Using a Deep Markov Model (DMM) and pitch model, tied together with a particle filter, to make polyphonic pitch estimations.
One can often treat a pitch model as an observation probability which, together with a music (note transition) model, can be used to make pitch estimates. An example of doing this for monophonic pitch estimation can be found here. This project explores the possibility of extending this framework to polyphonic pitch estimation. The key difficulty here is the fact that polyphonic pitch space is so enormous (i.e. modeling transitions presents the problem of combinatorial explosion). Kirshnan et al.'s Deep Markov Model, a hybrid deep learning/probabilistic model, was recently proposed as one approach to modeling this space. This study, originally presented at the 2019 meeting of the Acoustical Society of American in Louisville, explores this possibility. Several different pitch models (Klapuri's model, as well as a hand-rolled MLP) are used to produce pitch observation probabilities. The DMM model was drawn directly from the PyTorch example.

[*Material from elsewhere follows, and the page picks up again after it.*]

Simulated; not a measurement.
{"formula": "Na6CdBr2Cl6", "space_group": "Fm-3m", "property": "orbital make-up of the electronic states", "method": {"name": "r²SCAN+rVV10, with Löwdin's projections of the states", "program": "our DFT code", "known_error": "In our tests on 61 crystals, our DFT code and VASP agreed within 0.05 eV on a centre and 1 point on a share nine times in ten, but another choice of orbitals often changes a share by 10 to 60% of itself, and typically moves a centre by 0.1 eV, or by 0.3 for an early metal's d and 0.7 for a metal's p."}, "notes": ["Our DFT code projects the states on free atoms' orbitals, made orthogonal by Löwdin's method, and our own script averages over energy, so counts and shares are approximate.", "A shell's centre is the mean energy of the middle 80% of its filled states, over all its element's atoms, and its marks are the means around their 10% and 90% points. Its count includes its share of the bonds, so a formally empty shell has one too.", "In our tests against measurement (in arXiv:1505.05245 and arXiv:2007.11150), r²SCAN put the d states of Zn and Cd 1.6 to 3.2 eV too high.", "Energies are from the valence-band top, and states are counted down to −17 eV. A shell may have gaps between its marks, so its centre is a mean and needn't be a level. Weight in a distant band can pull a mark far out, and the centre too.", "The shares of the highest filled and the lowest empty state are means over any states that are degenerate with them. Those within 0.3 eV can differ, since a flatter band nearby can outweigh that state.", "These states are calculated without spin–orbit coupling, which would split Br 4p.", "The remaining notes are on the crystal's structure and ground state.", "The gap of a halide in r²SCAN+rVV10 is typically 25 to 35% too narrow, by our tests."], "caution": "Some of these results are doubtful; see the notes after them.", "values": {"filled_shells": {"Cd 4d": {"electrons_per_atom": 10.0, "centre_eV": -6.14, "lower_mark_eV": -6.2, "upper_mark_eV": -5.8}, "Br 4p": {"electrons_per_atom": 5.7, "centre_eV": -0.79, "lower_mark_eV": -1.8, "upper_mark_eV": -0.3}, "Cl 3p": {"electrons_per_atom": 5.7, "centre_eV": -1.04, "lower_mark_eV": -2.1, "upper_mark_eV": -0.2}}, "shares_within_0.3_eV_of_the_valence_band_top_percent": {"Cl 3p": 71, "Br 4p": 25, "Cd 4d": 3, "the rest": 1}, "shares_within_0.3_eV_of_the_conduction_band_bottom_percent": {"Cl 3p": 16, "the rest": 83}, "shares_of_the_highest_filled_state_percent": {"Cl 3p": 94, "Cd 4d": 6}, "shares_of_the_lowest_empty_state_percent": {"Cl 3p": 14, "the rest": 86}}, "structure": {"cell": {"a": 11.334}, "sites": [["Na", "24d", 0, 0.25, 0.25], ["Cd", "4a", 0, 0, 0], ["Br", "8c", 0.25, 0.25, 0.25], ["Cl", "24e", 0.234, 0, 0]], "relaxed_in": "r²SCAN+rVV10", "starting_structure": "a calculated one, made by putting other elements into a structure from the Materials Project or the Crystallography Open Database and relaxing it with the learned potential PET-OMat"}, "ground_state": {"method": "r²SCAN+rVV10", "program": "our DFT code", "energy_above_hull_meV_per_atom": 24, "magnetic_order": "none"}, "notes_on_the_results": {"notes": ["The rest of the states lies in shells that aren't named, such as most elements' outer s, or in no orbital, as between the atoms. At the conduction-band bottom it is so large that the named shells are a poor description. Most metals' empty p shells aren't projected on, so their neighbours' counts and shares take in part of that weight."]}, "run_times": {"this_property": ["Our DFT code, r²SCAN+rVV10 single point with density of states (15 atoms, 4×4×4 k-mesh, 9×9×9 k-mesh for the density of states): 14 s on 16 vCPUs (Intel Xeon)."]}}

The model output is in the form of a piano roll.
Dahlbom, D. A. and Braasch, J. (2019). "Multiple F0 pitch estimation for musical applications using dynamic Bayesian networks and learned priors," Journal of the Acoustical Society of America 145. [Abstract to invited talk]
Klapuri, A. P. (2005). "A perceptually-motivated multiple-F0 estimation method," IEEE Workshop on Applications of Signal Processing to Audio and Acoustics.
Krishnan, R. G., Shalit, U., Sontag, D. (2016). "Structured Inference Networks for Nonlinear State Space Models."